Who has actually read Godel's theorems?

[mathwonk]

in my admittedly untutored opinion, you still seem to be missing the point that there are statements which cannot be added as false to some systems of axioms, preserving consistency, and these are the interesting ones for incompleteness.

i.e. the negation of a true but unprovable statement cannot be added preserving conssitency. a statement is independent iff either it or its negation can be added both preserving consistency.

for example according to your reference, goodstein's theorem is true but undecidable in 1st order Peano arithmetic, i.e. the negation of goodsteins theorem cannot be added without sacrificing consistency.

there is no comparison between this situation and that of euclids parallel postulate, since either it or its negation can be added to the other postulates without sacrificing consistency.

there is nothing surprizing about a statement being independent of another collection of statements, except for the historical accident that it took people hundreds of years to notice the obvious, i.e. that "table top geometry" is a model for the rest of euclids system of axioms in which the 5th postulate is false.

the whole point of incompleteness is the existence of an unprovable statement whose negation cannot be added with sacrificng consistency.

of course i know, as with the parallel postulate, there are models of set theory in which either the continuum hypothesis or its negation are true. this is an example of independence, not incompleteness.

what am i missing?

 

[chronon]

for example according to your reference, goodstein's theorem is true but undecidable in 1st order Peano arithmetic, i.e. the negation of goodsteins theorem cannot be added without sacrificing consistency.

No, the negation of Goodstein's theorem can be added to 1st order Peano arithmetic without sacrificing consistency.
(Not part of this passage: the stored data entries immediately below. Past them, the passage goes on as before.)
ZrPd₂In [P4/mmm, tetragonal] / DFT-HSE06 / theoretical band-gap energy 0.0 eV [experiment: ZrPd2In (Heusler, Fm-3m): band gap = 0 eV (a metal, no gap)]
Al₆PAs₅ [Cm, monoclinic], neutral antisite aluminum on the arsenic sublattice (Al_As) (site 2 of 3), relative to the pure elements, supercell of 36 atoms / PET-OMat-S+D3(BJ) (machine-learned potential) / formation energy 3.7 eV
BaGaGeH (112̄0) [P3m1, trigonal], t_film = 8.6 Å / DFT-HSE06 / surface energy 0.7 J/m^2
KFeFCl₂ [P4/mmm, tetragonal], fluorine-site sulfur (S_F), 1 of 6 replaced / DFT-r2SCAN / substitution energy 4.0 eV
Hf2Zr2Ta3NbSn4 [C2] / DFT-PBEsol (remark: doubtful: the cell and its end members may not have kept one structure) / formation energy referenced to the I4mm phases of HfZrNb₂Sn₂ and HfZrTa₂Sn₂ 0.151 meV/atom
TaWN [P4/nmm, tetragonal] / HSE12s / theoretical band-gap energy 0.0 eV
CuO2Br, (11-20) film, about 9 Å thick (on the ordered crystal's own axes), with Ag for the outermost Cu / rVV10 / E_vac − EF 5.6 eV
Zr2CuAs4 [P-4m2], neutral Zr-on-Cu antisite, 28-atom cell / r2SCAN+rVV10+SOC / DOS within ~0.4 eV of EF 0.299 states/eV per atom
ScCuGe [P-62m], In substituting for Ge (next to 6 Cu and 3 Sc), 16.7% In / vdW-DF3-opt2 / DOS within ~0.4 eV of EF 0.336 states/eV per atom
LaZn₂Al₂ [I4/mmm, tetragonal] / MVS / DOS within ~0.4 eV of EF 0.273 states/eV per atom
CuPtF₆ (101̄0) [R3̄, rhombohedral], t_film = 5.8 Å / DFT-r2SCAN / ionisation energy 8.9 eV
ordered In₀.₅Al₀.₅N (010) [Pna2₁, orthorhombic], t_film = 6.6 Å / DFT-HSE06 / surface energy 1.9 J/m^2
CsSrBiBr₆ (112̄0) [P312, trigonal], t_film = 7.6 Å / DFT-r2SCAN / surface energy 0.1 J/m^2
AuCu2In [I-4m2], neutral In vacancy, 36-atom cell, from the pure elements / optPBE-vdW (remark: doubtful: it includes the strain energy of another functional's geometry) / formation energy 0.4 eV
In₆NPAs₄ [Pm, monoclinic], neutral arsenic vacancy (V_As) (site 2 of 4), relative to the pure elements, supercell of 24 atoms / DFT (LDA) (remark: doubtful: it includes the strain energy of another functional's geometry) / formation energy 2.2 eV
Pd₂NiAu₃Sn₆ (110) [C2/m, monoclinic], t_film = 8.1 Å / WC / E_vac − EF 4.3 eV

In fact this is how undecidability is proved, a model of the axioms is constructed in which the theorem is false. (We already have a model in which it is true, the normal integers).

 

[HallsofIvy]

What exactly do you take as the meaning of "true but unprovable"? In other words, exactly what do you mean by "true" in an abstract axiom system?

 

[master_coda]

in my admittedly untutored opinion, you still seem to be missing the point that there are statements which cannot be added as false to some systems of axioms, preserving consistency, and these are the interesting ones for incompleteness.
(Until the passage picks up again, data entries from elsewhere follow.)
Simulation summary

- VW5N6 [P-6m2], N-site C (site 1 of 3), substituted fraction x = 1/24: HSE (remark: doubtful: it includes the strain energy of another functional's geometry) substitutional energy -0.8 eV
- rutile IrO2, Ir-site Sr, substituted fraction x = 1/8: PET-OMat-S (machine-learned potential) substitutional energy -2.2 eV
- ZrZnInAl [Pmmm], Zn-site Li, substituted fraction x = 1/8: HSE substitutional energy -0.1 eV
- Pb2SnS2Se [Pm], S-site P (site 4 of 4), substituted fraction x = 1/8: vdW-DF3-opt2 substitutional energy 1.7 eV
- half-Heusler LuPtSb [F-43m], Pb substituting for Sb, 1 in 8: PET-OMat-S (machine-learned potential) substitutional energy 1.0 eV
- MgCe2Si2 [P4/mbm], Mg-site Li, substituted fraction x = 1/6: SevenNet-l3i5 (machine-learned potential) substitutional energy 0.4 eV
- Zn4SSeTe2 [R3m], Zn-site Sb (next to 3 S and 1 Te), substituted fraction x = 1/16: r2SCAN+D3(BJ) substitutional energy 2.6 eV
- BaGaSnH [P3m1], Sn-site Bi, substituted fraction x = 1/9: vdW-DF2 (remark: doubtful: it includes the strain energy of another functional's geometry) substitutional energy 0.0 eV
- WC-type MoC, Mo-site Au, substituted fraction x = 1/18: HSE substitutional energy 5.6 eV
- luzonite Cu3AsS4, S-site Sn, substituted fraction x = 1/16: GGA-PBEsol substitutional energy 1.1 eV
- pyrite-type PdN2, Pd-site Sc, substituted fraction x = 1/8: r2SCAN-L (remark: doubtful) substitutional energy -3.3 eV
- Ag2Bi2O2SSe [P4mm], Sn substituting for Bi (site 2 of 2), 1 in 8: r2SCAN+D3(BJ) substitutional energy 0.4 eV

This is not true if you are working with first-order logic. If you're working with first-order Peano arithmetic, a statement can be undecidable if and only if there exists models in which the statement is false and models in which the statement is true.

the whole point of incompleteness is the existence of an unprovable statement whose negation cannot be added with sacrificng consistency.

It is a consequence of incompleteness that higher-order logics have statements of this form. However the theorem itself is concerned with first order logic, so this is certainly not the "whole point" of incompleteness.

 

[jennycraig10]

I'm a high school student and am doing a report on Kurt Godel... Can anyone help me out by telling me what career there is out there that uses Godel's theory? I would really appreciate it.

 

[honestrosewater]

I'm a high school student and am doing a report on Kurt Godel... Can anyone help me out by telling me what career there is out there that uses Godel's theory? I would really appreciate it.

Teaching or doing research in logic, math, computer science or, less likely, philosophy. Minor point: it's theorem; see here.